# What needs to be done
According to the article on Julekha Begum's attempt to reach Malaysia, on which island does her husband, Abdu Hamid, live?

# Study text
By Sam JAHAN with M.Jegathesan in Langkawi
KUTUPALONG, Bangladesh (AFP) -- The human traffickers told Julekha Begum it would take less than a week to smuggle her to Malaysia to meet the husband she barely knows.
Instead she spent two months marooned at sea in the hold of a fishing boat with 500 others. In that time, she said traffickers beat her sister to death and threw countless bodies into the sea.
Eventually she was forced to return to a sprawling refugee camp in Bangladesh alongside a million other members of the stateless Rohingya group.
The video-call app they used to get married in 2017 remains the only means of contact for Julekha and her husband, Abdu Hamid, who lives on Malaysia's Langkawi island, a common landing point for Rohingya boats.
"I am waiting for the day I will meet my husband," Begum told AFP as she broke down in tears.
"We've been married three years but we haven't once touched."
Begum, her mother and sister were among hundreds of thousands of Rohingya who fled mostly Buddhist Myanmar to neighbouring Bangladesh in 2017 to escape a brutal military crackdown.
She was married to Hamid shortly after via imo, a video-call app popular in Bangladesh.
Begum and Hamid knew each other as children and, as is the custom in Rohingya society, their match was arranged by their parents.
After two years of staying in touch via video-calls, Hamid managed to arrange for Begum and her sister to take a boat.
Thousands of Rohingya try to make the perilous journey each year, putting themselves at the mercy of ruthless people smugglers and corrupt authorities in multiple countries.
The voyage that Begum embarked upon in February was a disaster.

# Information
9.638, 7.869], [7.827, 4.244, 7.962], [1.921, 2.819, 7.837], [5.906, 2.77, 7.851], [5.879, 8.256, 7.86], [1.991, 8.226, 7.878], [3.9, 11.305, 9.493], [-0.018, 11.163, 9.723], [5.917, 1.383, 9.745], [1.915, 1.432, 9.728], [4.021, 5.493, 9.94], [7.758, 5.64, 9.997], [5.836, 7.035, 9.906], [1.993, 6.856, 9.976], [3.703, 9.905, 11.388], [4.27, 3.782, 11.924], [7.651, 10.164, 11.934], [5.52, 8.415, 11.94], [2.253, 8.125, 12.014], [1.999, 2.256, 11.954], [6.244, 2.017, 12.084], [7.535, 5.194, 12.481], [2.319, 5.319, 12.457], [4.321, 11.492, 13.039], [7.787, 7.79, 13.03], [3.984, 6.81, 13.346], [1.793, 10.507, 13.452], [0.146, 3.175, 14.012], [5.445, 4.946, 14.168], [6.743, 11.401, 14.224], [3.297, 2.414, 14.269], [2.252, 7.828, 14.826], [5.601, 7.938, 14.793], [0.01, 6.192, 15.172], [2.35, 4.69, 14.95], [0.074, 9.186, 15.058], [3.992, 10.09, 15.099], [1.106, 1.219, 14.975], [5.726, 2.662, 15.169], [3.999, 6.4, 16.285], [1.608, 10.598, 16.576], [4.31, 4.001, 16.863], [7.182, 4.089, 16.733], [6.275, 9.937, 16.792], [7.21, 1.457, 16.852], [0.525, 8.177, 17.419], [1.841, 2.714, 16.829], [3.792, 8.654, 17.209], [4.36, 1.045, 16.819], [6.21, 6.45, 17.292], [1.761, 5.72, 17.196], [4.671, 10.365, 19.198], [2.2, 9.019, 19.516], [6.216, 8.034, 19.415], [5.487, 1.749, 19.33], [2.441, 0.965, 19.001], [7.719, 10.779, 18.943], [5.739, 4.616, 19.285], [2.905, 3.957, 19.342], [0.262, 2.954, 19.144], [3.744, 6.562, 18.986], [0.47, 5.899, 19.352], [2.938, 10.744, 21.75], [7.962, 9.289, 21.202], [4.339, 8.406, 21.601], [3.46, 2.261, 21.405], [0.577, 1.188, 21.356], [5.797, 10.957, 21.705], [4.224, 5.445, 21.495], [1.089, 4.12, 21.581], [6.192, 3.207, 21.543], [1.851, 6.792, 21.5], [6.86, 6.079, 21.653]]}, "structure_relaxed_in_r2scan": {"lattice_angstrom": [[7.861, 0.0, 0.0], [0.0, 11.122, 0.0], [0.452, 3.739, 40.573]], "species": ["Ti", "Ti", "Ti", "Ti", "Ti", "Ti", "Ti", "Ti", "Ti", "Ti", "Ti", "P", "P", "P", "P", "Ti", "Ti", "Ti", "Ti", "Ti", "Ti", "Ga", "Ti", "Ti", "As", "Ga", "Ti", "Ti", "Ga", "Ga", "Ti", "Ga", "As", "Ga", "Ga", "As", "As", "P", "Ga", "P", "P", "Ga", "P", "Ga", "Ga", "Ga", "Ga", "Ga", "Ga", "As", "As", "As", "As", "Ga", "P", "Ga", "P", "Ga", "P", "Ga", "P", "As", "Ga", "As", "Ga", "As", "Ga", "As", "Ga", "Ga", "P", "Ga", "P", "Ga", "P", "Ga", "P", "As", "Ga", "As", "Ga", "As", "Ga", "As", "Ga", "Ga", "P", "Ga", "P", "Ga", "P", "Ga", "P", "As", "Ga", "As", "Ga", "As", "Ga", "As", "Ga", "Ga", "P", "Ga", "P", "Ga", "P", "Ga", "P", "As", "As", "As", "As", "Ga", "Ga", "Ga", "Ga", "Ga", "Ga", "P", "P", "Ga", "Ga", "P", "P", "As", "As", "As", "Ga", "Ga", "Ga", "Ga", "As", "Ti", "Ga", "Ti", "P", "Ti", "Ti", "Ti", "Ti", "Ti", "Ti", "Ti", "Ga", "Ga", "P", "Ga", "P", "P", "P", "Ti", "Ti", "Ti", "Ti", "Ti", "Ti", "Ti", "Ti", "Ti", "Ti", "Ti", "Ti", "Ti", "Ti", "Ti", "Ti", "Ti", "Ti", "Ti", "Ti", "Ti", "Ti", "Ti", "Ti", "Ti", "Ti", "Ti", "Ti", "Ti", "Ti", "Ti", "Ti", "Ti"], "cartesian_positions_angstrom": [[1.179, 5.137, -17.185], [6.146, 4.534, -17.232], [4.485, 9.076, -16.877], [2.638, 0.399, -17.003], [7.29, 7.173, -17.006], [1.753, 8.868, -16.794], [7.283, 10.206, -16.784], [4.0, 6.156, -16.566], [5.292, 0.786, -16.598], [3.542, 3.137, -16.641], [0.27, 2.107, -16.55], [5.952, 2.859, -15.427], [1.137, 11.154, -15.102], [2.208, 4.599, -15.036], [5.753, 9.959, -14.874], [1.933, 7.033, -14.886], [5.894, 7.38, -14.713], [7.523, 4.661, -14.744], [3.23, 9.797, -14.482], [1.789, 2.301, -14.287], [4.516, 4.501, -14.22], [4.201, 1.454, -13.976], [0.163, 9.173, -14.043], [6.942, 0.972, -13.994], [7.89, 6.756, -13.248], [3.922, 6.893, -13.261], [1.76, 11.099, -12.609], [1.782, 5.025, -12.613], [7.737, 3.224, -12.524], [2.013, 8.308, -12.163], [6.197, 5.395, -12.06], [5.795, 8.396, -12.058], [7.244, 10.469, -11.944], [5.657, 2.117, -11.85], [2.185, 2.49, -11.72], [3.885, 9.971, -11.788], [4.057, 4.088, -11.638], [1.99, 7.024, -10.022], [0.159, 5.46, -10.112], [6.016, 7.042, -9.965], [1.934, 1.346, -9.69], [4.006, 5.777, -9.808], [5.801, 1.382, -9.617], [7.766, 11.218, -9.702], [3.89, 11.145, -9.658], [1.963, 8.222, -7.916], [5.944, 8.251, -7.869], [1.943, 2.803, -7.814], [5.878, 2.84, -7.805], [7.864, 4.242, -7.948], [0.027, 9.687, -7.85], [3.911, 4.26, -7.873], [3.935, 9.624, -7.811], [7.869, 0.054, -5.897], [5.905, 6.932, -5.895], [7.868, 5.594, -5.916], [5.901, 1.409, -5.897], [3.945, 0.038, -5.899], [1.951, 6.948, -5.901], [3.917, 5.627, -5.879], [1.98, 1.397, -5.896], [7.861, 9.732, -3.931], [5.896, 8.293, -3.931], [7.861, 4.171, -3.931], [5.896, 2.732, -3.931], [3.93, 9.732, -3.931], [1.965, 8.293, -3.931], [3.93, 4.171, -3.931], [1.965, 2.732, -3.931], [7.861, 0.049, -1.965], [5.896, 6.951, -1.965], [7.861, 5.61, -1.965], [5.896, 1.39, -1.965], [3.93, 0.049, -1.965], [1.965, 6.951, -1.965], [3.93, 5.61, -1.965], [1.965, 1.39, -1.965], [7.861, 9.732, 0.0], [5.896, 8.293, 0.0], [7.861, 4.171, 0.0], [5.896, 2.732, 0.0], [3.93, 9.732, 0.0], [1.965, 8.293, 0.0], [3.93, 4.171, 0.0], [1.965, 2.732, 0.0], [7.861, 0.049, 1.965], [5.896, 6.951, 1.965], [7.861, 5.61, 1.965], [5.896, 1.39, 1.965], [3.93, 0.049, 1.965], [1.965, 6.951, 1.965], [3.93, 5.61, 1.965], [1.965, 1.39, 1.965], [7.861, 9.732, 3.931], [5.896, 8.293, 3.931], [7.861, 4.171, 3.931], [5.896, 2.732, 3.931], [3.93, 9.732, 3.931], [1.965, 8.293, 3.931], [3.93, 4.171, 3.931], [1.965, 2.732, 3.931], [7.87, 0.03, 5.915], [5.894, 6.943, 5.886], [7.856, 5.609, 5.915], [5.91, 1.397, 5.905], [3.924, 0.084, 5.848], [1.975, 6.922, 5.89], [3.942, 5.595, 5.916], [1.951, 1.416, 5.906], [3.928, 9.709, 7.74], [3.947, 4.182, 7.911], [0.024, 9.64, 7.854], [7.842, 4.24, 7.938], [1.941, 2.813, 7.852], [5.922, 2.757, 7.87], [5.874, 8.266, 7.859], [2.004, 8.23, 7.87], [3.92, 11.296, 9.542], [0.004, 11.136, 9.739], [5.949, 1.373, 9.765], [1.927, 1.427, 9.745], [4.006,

---

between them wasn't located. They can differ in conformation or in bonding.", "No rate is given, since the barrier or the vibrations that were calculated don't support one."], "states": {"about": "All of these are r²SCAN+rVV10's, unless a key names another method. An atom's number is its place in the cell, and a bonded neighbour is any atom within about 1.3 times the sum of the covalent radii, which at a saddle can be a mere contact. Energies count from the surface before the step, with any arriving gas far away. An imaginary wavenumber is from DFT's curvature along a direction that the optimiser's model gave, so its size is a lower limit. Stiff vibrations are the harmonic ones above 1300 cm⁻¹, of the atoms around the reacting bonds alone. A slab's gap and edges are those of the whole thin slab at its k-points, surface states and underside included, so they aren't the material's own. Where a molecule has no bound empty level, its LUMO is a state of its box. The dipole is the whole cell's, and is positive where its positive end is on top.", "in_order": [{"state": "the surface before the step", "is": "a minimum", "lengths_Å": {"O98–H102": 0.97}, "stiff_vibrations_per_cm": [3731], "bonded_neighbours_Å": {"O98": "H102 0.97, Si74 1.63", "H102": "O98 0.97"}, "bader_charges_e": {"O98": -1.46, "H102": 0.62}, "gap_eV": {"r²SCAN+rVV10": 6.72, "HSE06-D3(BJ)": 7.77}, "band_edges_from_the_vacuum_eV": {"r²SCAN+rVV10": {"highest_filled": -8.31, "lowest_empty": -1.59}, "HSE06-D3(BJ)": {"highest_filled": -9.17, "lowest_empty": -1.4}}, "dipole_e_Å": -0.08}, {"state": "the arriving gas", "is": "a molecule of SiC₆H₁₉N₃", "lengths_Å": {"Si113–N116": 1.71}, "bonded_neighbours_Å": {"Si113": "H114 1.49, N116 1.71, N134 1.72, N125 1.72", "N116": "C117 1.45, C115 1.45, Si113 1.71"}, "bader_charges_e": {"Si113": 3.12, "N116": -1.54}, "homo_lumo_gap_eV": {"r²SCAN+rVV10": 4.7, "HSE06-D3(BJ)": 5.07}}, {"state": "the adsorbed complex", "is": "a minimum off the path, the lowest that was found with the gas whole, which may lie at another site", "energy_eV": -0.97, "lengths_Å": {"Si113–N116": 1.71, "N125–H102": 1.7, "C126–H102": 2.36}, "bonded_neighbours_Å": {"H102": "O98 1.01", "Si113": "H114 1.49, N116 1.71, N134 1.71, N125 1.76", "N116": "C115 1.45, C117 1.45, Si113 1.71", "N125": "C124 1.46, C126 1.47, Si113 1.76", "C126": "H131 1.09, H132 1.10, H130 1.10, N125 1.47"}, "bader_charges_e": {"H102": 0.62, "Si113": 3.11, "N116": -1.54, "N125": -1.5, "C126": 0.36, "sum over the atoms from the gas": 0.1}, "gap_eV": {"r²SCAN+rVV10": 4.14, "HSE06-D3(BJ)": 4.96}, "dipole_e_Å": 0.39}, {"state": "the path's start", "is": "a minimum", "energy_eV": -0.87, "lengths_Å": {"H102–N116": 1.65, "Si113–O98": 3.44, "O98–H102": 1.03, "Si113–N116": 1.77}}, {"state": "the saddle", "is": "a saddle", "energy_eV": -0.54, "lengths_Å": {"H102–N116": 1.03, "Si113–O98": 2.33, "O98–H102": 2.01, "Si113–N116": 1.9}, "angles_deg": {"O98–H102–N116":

---

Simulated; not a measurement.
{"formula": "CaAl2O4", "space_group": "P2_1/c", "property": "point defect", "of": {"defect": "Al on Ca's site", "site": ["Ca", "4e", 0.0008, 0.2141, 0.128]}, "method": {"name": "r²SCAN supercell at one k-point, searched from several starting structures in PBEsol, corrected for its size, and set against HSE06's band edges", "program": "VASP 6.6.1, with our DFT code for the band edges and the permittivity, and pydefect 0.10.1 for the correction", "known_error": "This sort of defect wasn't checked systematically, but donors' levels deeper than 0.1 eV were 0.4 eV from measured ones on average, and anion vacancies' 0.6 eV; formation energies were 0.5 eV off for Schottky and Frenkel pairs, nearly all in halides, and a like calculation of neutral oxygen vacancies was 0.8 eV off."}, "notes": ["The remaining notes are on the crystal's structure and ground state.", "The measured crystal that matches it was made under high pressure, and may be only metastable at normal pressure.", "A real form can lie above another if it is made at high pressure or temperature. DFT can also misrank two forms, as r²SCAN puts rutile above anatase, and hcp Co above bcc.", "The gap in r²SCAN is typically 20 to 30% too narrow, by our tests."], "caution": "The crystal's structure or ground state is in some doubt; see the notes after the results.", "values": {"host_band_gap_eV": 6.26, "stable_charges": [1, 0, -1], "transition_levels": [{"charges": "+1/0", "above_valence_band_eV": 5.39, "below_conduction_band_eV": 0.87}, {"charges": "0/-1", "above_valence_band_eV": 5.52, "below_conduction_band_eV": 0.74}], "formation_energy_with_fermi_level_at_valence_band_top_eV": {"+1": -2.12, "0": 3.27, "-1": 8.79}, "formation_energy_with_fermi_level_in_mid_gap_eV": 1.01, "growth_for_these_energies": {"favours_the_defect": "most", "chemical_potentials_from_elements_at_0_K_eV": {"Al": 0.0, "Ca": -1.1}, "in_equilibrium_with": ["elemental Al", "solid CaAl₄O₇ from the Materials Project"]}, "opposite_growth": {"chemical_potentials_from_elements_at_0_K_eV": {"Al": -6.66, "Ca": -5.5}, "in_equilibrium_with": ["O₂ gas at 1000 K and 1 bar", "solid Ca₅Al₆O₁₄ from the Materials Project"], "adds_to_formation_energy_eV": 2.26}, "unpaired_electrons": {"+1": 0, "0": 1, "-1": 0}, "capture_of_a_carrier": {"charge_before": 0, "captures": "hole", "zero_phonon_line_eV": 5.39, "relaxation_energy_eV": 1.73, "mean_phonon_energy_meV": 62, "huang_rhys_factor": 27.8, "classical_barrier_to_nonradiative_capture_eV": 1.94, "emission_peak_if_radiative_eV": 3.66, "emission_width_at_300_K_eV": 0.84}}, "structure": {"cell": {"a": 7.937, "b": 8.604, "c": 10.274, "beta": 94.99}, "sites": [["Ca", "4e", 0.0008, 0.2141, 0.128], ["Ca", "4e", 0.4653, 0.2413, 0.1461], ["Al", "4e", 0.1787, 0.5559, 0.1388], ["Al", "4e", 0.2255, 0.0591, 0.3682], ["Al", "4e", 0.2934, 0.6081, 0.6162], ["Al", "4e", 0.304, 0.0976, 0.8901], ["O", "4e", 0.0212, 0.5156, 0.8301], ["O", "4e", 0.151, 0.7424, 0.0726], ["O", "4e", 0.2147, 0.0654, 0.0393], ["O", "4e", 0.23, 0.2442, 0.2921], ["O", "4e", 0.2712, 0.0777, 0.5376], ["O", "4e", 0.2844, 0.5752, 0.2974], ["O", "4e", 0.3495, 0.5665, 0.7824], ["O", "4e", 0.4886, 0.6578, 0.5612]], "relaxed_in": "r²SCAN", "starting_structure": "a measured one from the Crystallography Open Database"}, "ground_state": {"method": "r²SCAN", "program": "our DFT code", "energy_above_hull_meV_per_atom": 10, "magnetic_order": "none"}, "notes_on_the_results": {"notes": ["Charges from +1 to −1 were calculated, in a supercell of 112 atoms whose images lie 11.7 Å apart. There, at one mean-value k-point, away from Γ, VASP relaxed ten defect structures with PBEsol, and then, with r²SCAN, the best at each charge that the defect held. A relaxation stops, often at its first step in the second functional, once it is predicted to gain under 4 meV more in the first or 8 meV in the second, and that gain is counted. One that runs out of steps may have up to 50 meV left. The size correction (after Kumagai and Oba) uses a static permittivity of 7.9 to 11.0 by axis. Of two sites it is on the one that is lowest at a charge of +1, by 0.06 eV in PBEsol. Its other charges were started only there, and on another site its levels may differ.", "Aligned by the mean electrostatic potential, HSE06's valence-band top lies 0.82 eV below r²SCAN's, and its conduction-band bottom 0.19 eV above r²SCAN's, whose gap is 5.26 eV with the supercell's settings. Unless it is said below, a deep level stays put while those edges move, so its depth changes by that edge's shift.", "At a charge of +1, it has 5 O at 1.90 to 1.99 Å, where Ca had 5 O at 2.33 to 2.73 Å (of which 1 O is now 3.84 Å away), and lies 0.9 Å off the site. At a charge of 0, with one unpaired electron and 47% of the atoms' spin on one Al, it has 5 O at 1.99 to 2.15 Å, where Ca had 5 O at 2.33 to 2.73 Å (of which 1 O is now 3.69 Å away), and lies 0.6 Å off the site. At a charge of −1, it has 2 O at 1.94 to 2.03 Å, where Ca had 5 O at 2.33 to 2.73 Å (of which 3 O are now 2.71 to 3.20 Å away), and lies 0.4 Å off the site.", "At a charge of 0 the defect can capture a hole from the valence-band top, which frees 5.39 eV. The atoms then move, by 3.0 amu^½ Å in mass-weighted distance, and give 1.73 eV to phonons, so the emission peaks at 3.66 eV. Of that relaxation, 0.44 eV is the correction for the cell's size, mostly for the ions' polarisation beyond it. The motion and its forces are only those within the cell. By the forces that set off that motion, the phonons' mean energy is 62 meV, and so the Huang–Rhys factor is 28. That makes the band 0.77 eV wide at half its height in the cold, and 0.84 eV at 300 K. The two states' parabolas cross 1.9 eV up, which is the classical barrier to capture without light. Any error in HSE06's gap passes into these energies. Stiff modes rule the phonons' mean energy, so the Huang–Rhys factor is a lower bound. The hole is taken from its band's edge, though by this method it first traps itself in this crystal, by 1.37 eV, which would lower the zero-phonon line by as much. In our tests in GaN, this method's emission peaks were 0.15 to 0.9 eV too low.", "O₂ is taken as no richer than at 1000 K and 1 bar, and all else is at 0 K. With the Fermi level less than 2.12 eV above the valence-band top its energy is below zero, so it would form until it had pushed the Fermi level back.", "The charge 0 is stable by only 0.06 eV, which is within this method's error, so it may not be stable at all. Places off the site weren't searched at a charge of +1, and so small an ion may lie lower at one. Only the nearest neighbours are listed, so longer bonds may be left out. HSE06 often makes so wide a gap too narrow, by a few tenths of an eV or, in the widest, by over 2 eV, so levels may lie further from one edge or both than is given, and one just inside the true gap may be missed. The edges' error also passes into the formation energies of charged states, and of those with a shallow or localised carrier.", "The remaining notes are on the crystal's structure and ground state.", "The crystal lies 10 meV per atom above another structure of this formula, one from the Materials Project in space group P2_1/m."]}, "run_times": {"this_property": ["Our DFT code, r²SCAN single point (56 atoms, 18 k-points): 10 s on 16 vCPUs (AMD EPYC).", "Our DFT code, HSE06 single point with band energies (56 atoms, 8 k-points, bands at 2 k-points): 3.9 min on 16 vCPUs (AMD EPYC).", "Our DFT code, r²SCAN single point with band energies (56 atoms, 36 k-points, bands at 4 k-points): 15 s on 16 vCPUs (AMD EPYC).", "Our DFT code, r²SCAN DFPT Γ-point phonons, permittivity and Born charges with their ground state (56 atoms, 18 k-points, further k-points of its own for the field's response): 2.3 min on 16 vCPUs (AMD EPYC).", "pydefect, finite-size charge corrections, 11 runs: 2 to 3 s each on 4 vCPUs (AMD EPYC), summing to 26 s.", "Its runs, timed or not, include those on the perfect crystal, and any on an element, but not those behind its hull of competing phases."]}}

# Response
Malaysia's Langkawi island